3. Think humorously.
One of the cartoons in that German textbook illustrated a sentence meaning “I’ll pick you up at 7:00” by showing a clock with hands at 7:00, next to one of the characters in the dialog literally picking up the other character. It got a laugh. And it got results. The funnier, the sillier, the more absurd you can make it, the more likely you are to remember it.
4. Activate Yourself
It’s unfortunate that the default posture for students in a classroom is sitting down. Because that’s just about the worst possible position for learning. You absorb more if you are engaged in some kind of activity – even if it’s just walking around or standing. We do most of our listening (and talking back) to audio books while taking a walk or exercising.
5. Find cognates.
(What is a cognate, one may ask? Again – don’t get bogged down by grammar. A cognate is a word that looks or sounds very similar in more than one language. That’s because both words have the same origin or one is derived from the other.)

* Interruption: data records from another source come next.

Computed values

Compound & Space group & Case & Theory & Calculated electronic gap between occupied and empty levels [eV] \\
\hline
WMoS2Se2 & P3m1 & neutral S vacancy (site 4 of 4), 36-atom cell & PBE+D3(BJ) & 0.065 \\
InGaAs2 & P3m1 & neutral As vacancy (next to 4 Ga), 32-atom cell & DFT-PBEsol & 0.000 \\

Compound & Symmetry & Theory & Shear elastic modulus [GPa] & Young's modulus E [GPa] \\
\hline
Mg4VO5 & R-3m & r2SCAN+U & 129 & 309 \\
Fe3NiP2 & Pmc21 & DFT-r2SCAN & 95 & 241 \\
magnesium iridium oxide Mg₃IrO₆ & P2₁/c, monoclinic & DFT-r2SCAN & 82 & 209 \\
copper ruthenium oxide CuRu₂O₆ & Immm, orthorhombic & r2SCAN+U & 104 & 265 \\
B₂Be₁₉C₉ & P6₃mc, hexagonal & DFT-PBEsol & 227 & 497 \\
lithium molybdenum oxide LiMoO₃ & R3c, rhombohedral & DFT-r2SCAN & 102 & 246 \\
intermetallic Mn₃Al₅ & I4/mmm, tetragonal & DFT-r2SCAN & 86 & 200 \\
intermetallic NiPd₃ & P6₃/mmc, hexagonal & DFT-PBEsol & 50 & 138 \\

Spanish has a great many English cognates. For example, familia is almost the same as family. But beware of false cognates. You might expect that sopa would mean soap and ropa would mean rope; but they actually mean soup and clothing, respectively. You’ll even find cognates in some languages that are radically different from English, such as Japanese. Boifurendo means just what it sounds like.
6. Use cognates as launching pads.
Once you find a cognate, learn a phrase or sentence using it. This speeds up learning new vocabulary, and may also teach you a thing or two about grammar in the process. For example, the Turkish word for bathroom is tuvalet which is pronounced almost like toilet . So now you’re ready to learn a very crucial phrase: “Tuvalet (or tuvaleti) nerede?” (Where’s the bathroom?) Not only will you better remember that important word nerede, but you’ve also been tipped off that Turkish generally doesn’t use articles (a, an, the), and that Turkish word order can be very different from English word order.
7. Practice with a native speaker.
What’s that? You don’t know any native speakers? That’s very easy to remedy if you have access to the Internet. Just go to conversationexchange.com and find one or more tutors – absolutely free! It’s always easy to find people who are eager to learn English. And if you help them do it, they’ll gladly help you learn their own language. Additionally, you’ll pick up inside information about the culture of the country you’re visiting and tips for what to do there; and you just might make a friend that you can meet up with when you get there.